US appeals court orders SEC to review short-selling rules

By Carolina Mandl

NEW YORK (Reuters) -A U.S. appeals court on Monday ordered the U.S. Securities and Exchange Commission to assess the economic impact of President Joe Biden-era rules aimed at boosting transparency of short sell trades, in a partial victory for hedge funds that brought the case.

Hedge fund associations in December 2023 sued in the 5th U.S. Circuit Court of Appeals to vacate the rules adopted earlier that year, arguing they could reveal confidential trading positions and potentially invite retaliation.

The National Association of Private Fund Managers, Managed Funds Association (MFA), and Alternative Investment Management Association (AIMA) also argued the rules violated the Administrative Procedure Act, which requires agencies to justify their rules and consider feedback, and that it exceeded the SEC's authority.

On Monday, a three-judge panel rejected the argument that the rules would expose confidential investor positions and were beyond the SEC's remit, but it did require the SEC to assess the costs and benefits of the rule.

Long controversial, short sales are trades that stand to profit when a stock falls. The practice drew renewed scrutiny from Congress in 2021, amid the so-called "meme stocks" frenzy when retail investors drove up the price of shares in GameStop and caused losses to hedge funds. In response, the SEC, led at the time by Democratic chair Gary Gensler, said it would introduce rules to increase transparency around short selling.
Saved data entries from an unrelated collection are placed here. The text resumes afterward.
Within r²SCAN+rVV10, Sn3SrTe4 [P4/mmm] is found to have a mean Bader charge on strontium atoms of 1.45 e, a mean Bader charge on tin atoms of 0.71 e and a mean Bader charge on tellurium atoms of -0.89 e.

Within DFT-r2SCAN, GaIn2Zn [R3m] is found to have a mean Bader charge on zinc atoms of -0.11 e, a mean Bader charge on indium atoms of 0.17 e and a mean Bader charge on gallium atoms of -0.22 e.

- AgAsSe (#62): HSE06 calculated least direct gap 0.10 eV, calculated band gap with spin-orbit coupling 0.00 eV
{"formula": "GaLuO3", "sg": "R3c", "xc": "r2SCAN", "magnetic moment per atom [Bohr magnetons per atom]": 0.0}
{"formula": "Y3AsTe2Cl2", "sg": "Cmmm", "xc": "r²SCAN+rVV10", "magnetic moment per atom [Bohr magnetons per atom]": 0.0}
{"formula": "Hg2TlLi3Te4", "sg": "P-3m1", "xc": "r2SCAN", "magnetic moment per atom [Bohr magnetons per atom]": 0.0}
{"formula": "Ta2Hf3Ge3C", "sg": "P6_3/mcm", "xc": "r2SCAN", "magnetic moment per atom [Bohr magnetons per atom]": 0.0}
{"formula": "Nd3C18Se2F5", "sg": "P1", "xc": "r²SCAN+rVV10", "remark": "4f moments left out", "magnetic moment per atom [Bohr magnetons per atom]": 0.0}
{"formula": "TaCd2LuO6", "sg": "C2/m", "xc": "r²SCANh", "magnetic moment per atom [Bohr magnetons per atom]": 0.0}
{"formula": "PbZr(BO3)2", "sg": "R32", "xc": "r2SCAN", "magnetic moment per atom [Bohr magnetons per atom]": 0.0}
{"formula": "Cu2Ni3Ce", "sg": "P6/mmm", "xc": "r2SCAN", "magnetic moment per atom [Bohr magnetons per atom]": 0.0}
{"formula": "tetragonal InTlSe2", "xc": "rev-vdW-DF2", "magnetic moment per atom [Bohr magnetons per atom]": 0.0}
{"formula": "VTiO4", "sg": "Cmmm", "xc": "r²SCAN+U", "remark": "the magnetic order is undecided", "magnetic moment per atom [Bohr magnetons per atom]": 0.2}
{"formula": "MgPbCs2F6", "sg": "Fm-3m", "xc": "PBE", "magnetic moment per atom [Bohr magnetons per atom]": 0.0}
{"formula": "CaFeF5", "sg": "C2/c", "xc": "r²SCAN+U", "magnetic moment per atom [Bohr magnetons per atom]": 0.0}
{"formula": "Li2ZrP2", "sg": "P-3m1", "xc": "rev-vdW-DF2", "magnetic moment per atom [Bohr magnetons per atom]": 0.0}
{"formula": "LiBF4", "sg": "Cmcm", "xc": "r²SCAN+rVV10", "magnetic moment per atom [Bohr magnetons per atom]": 0.0}
{"formula": "KBa", "sg": "Cmcm", "xc": "PBE", "magnetic moment per atom [Bohr magnetons per atom]": 0.0}
{"formula": "CsSnBrCl2", "sg": "P4/mbm", "xc": "r²SCAN+rVV10", "magnetic moment per atom [Bohr magnetons per atom]": 0.0}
DFT results

GGA-PBEsol gives tetragonal WCo7 (P4/mmm, tetragonal) a ΔH_f of 0.00 eV/atom.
{"compound": "ZrTaC2", "space_group": "R-3m", "method": "optB86b-vdW", "electronic DOS in a window of about ±0.2 eV centered on the Fermi energy [states/eV per atom]": 0.290, "mean Fermi velocity ⟨vF⟩ [10⁵ m/s]": 7.129}
{"compound": "rhombohedral Hf3NbC4", "space_group": "R-3m", "method": "DFT (PBE)", "electronic DOS in a window of about ±0.2 eV centered on the Fermi energy [states/eV per atom]": 0.249}
{"compound": "tetragonal TaCo7", "space_group": "P4/mmm", "method": "DFT (PBEsol)", "remark": "doubtful", "electronic DOS in a window of about ±0.2 eV centered on the Fermi energy [states/eV per atom]": 1.030, "spin polarisation of the electronic states near the Fermi level [%]": -63.83}
{"compound": "Nb2S3Se", "space_group": "P3m1", "method": "DFT (PBEsol)", "electronic DOS in a window of about ±0.2 eV centered on the Fermi energy [states/eV per atom]": 0.873}
{"compound": "hexagonal ZrNiCu", "space_group": "P-62m", "method": "DFT (LDA)", "electronic DOS in a window of about ±0.2 eV centered on the Fermi energy [states/eV per atom]": 0.743}
{"compound": "rhombohedral Fe3Pd", "space_group": "R-3m", "method": "DFT (LDA)", "electronic DOS in a window of about ±0.2 eV centered on the Fermi energy [states/eV per atom]": 0.972, "mean Fermi velocity ⟨vF⟩ [10⁵ m/s]": 3.232, "spin polarisation of the electronic states near the Fermi level [%]": -40.00, "maximum local spin moment [μB]": 2.561}
{"compound": "monoclinic ordered Zr0.25Ti0.75Si0.5Ge0.5", "space_group": "Pm", "method": "DFT (PBE)", "electronic DOS in a window of about ±0.2 eV centered on the Fermi energy [states/eV per atom]": 0.440}
{"compound": "CsScCl3", "space_group": "P63/mmc", "system": "on the lattice of CsTiCl3", "method": "DFT (PBE)", "electronic DOS in a window of about ±0.2 eV centered on the Fermi energy [states/eV per atom]": 0.414}
{"compound": "rhombohedral PbSiCSn", "space_group": "R3m", "system": "+2.25% shear strain between [1-100] and [0001]", "method": "rVV10", "electronic DOS in a window of about ±0.2 eV centered on the Fermi energy [states/eV per atom]": 0.391, "mean Fermi velocity ⟨vF⟩ [10⁵ m/s]": 7.611, "energy difference ΔE with respect to the unstrained lattice [meV/atom]": -0.016, "stress in shear [GPa]": -0.016}
{"compound": "tetragonal K4Cd2CS2", "space_group": "P4/mmm", "system": "at 1.5 GPa", "method": "r²SCAN+D4", "electronic DOS in a window of about ±0.2 eV centered on the Fermi energy [states/eV per atom]": 0.455}
{"compound": "tetragonal NiMo", "space_group": "P4/mmm", "method": "SCAN", "electronic DOS in a window of about ±0.2 eV centered on the Fermi energy [states/eV per atom]": 0.964, "mean Fermi velocity ⟨vF⟩ [10⁵ m/s]": 4.059}
{"compound": "tetragonal Ti2AgIn", "space_group": "P4mm", "method": "r²SCAN+rVV10", "electronic DOS in a window of about ±0.2 eV centered on the Fermi energy [states/eV per atom]": 0.918, "mean Fermi velocity ⟨vF⟩ [10⁵ m/s]": 2.753}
Simulation summary

PdRhLa2 (P2_1/m, monoclinic) by DFT-r2SCAN → bulk modulus 74 GPa
C10H11Cl4CuN3 (P-1, triclinic) by r2SCAN+rVV10 → calculated band gap 1.31 eV
NH4WCl6 (C2/c, monoclinic) by DFT-HSE06 → calculated band gap 1.35 eV
Sn3Ge2Te6 (R-3m, rhombohedral) by r2SCAN+rVV10 → formation energy -0.16 eV/atom
Sn3NbHf4 (I4/mcm, tetragonal) by DFT-r2SCAN → nearest neighbours (Nb–Nb) 2.78 Å, nearest neighbours (Sn–Sn) 2.78 Å, nearest neighbours (Nb–Sn) 2.90 Å, nearest neighbours (Hf–Sn) 2.92 Å
WTl2RbCl8 (P2/m, monoclinic) by r2SCAN+U+rVV10 → energy above hull 103 meV/atom, density 4.42 g/cm³
PdNiAgO4 (Imma, orthorhombic) by DFT-HSE06 → calculated least direct gap 0.90 eV
Cd2PbK3F9 (P-3m1, trigonal) by DFT-r2SCAN → field gradient Vzz (Pb) -15.5 ×10²¹ V/m², field gradient's asymmetry (Pb) 0.00, field gradient Vzz (Cd) 1.62 ×10²¹ V/m², field gradient's asymmetry (Cd) 0.00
Calculations on a surface Si atom (bonded to 3 Si, and to Zr of the adsorbate; level with the adsorbate-free surface's top heavy atom) beside the adsorbed product of the step Si-H* + ZrCl4 → Si-ZrCl3* + HCl on 2×1-reconstructed Si(100) slab with both atoms of every dimer singly H-terminated (at a coverage of 0.85/nm²) with r²SCAN+rVV10 (remark: the product may have lower forms) yield a lower end of the Si–Si bond-length range of 2.36 Å, a largest bonded Si–Si distance of 2.43 Å and a Si–Zr(ads) bond length of 2.68 Å.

Simulation summary

| formula | space group | functional | ρ [g/cc] | formation energy ΔEcp relative to the most competing phases [meV/atom] | experiment |
|---|---|---|---|---|---|
| trichloroborane | P6_3/m | r2SCAN+D4 | 1.88 | -359 | BCl3 (hexagonal, P63): density = 1.8 g/cm³ (calculated from crystal structure) |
In the lab, FeO (Fm-3m) shows a cohesive energy of 933 kJ/mol (internal energy at 298 K, from thermochemical data). In the lab, FeO (wüstite, Fm-3m) shows a density of 5.9 g/cm³. According to r2SCAN+rVV10, tetragonal iron(II) oxide [I-4m2] has a density of 5.20 g/cm³ and a cohesive energy of 5.11 eV/atom. At the r2SCAN meta-GGA level, tetragonal K9Mn2As2F7 [I4/mmm] shows a density of 2.89 g/cm³, an energy above competing phases of 51 meV/atom, a cohesive energy of 3.51 eV/atom and a states at Fermi level of 0.02 per eV per atom. According to DFT (PBEsol), B2 LaHg has a density of 9.97 g/cm³ and a states at Fermi level of 1.25 per eV per atom. At the HSEsol level, tetragonal Rb2Hg2Te3 [I4/mmm] (no spin) shows a density of 6.41 g/cm³. At the r2SCAN meta-GGA level, orthorhombic Sc3CoC4 [Immm] shows a density of 4.55 g/cm³, an energy above competing phases of -50 meV/atom and a cohesive energy of 6.44 eV/atom. According to r2SCAN meta-GGA, monoclinic Na2BaCu2As2 [Pm] has a density of 4.15 g/cm³, an energy above competing phases of 97 meV/atom and a cohesive energy of 3.09 eV/atom. According to r2SCAN meta-GGA, triclinic Li2Sr6Cr2ON8 [P-1] has a density of 4.48 g/cm³, an energy above competing phases of -9 meV/atom and a cohesive energy of 4.51 eV/atom. As measured, HoFeO3 (Pnma) has a density of 7.956 g/cm³ (single crystal, X-ray density, X-ray diffraction). According to r2SCAN+U, orthorhombic holmium orthoferrite has a density of 8.01 g/cm³ and an energy above competing phases of -20 meV/atom.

Formula	Symmetry	System	Theory	Result
ordered Ge₀.₂₅Si₀.₇₅C	P3m1, no. 156	-1% isotropic strain within the (0001) plane	GGA-PBEsol	E_strain 4.074 meV per atom; direction-averaged in-plane stress σ_ip (positive for tension) -5.948 GPa
NbMoS4	P-6m2	-0.5% uniaxial strain along [11-20]	GFN1-xTB (tight binding)	theoretical bandgap energy 0.00 eV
Calculated properties

With r2SCAN+rVV10, we obtain for polar orthorhombic (Pca21) HfO2 (clamped to the polar phase's (011) plane at -3% biaxial strain, in its own lowest orientation) an ECN(Hf) of 6.8, a mean bond distance of Hf to its bonded neighbours of 2.111 Å, an ECN(O) of 3.4 and a mean bond distance of O to its bonded neighbours of 2.110 Å.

The review will now fall to the SEC's new leadership, led by President Donald Trump's Republican SEC chair pick Paul Atkins. The SEC did not immediately comment on the ruling.

The hedge funds expect the agency will ultimately re-propose a new version of the rule rather than scrap it, according to one person familiar with their thinking.

In a statement, Bryan Corbett, CEO of the MFA, the group which led the litigation, cheered the ruling.

"These regulations were fatally flawed from the start when the SEC adopted highly related rules on the same day without analyzing the impact one would have on the other," he said.

The associations have sued to overturn new rules the SEC adopted in 2023 under chair Gary Gensler, with the groups scoring some victories.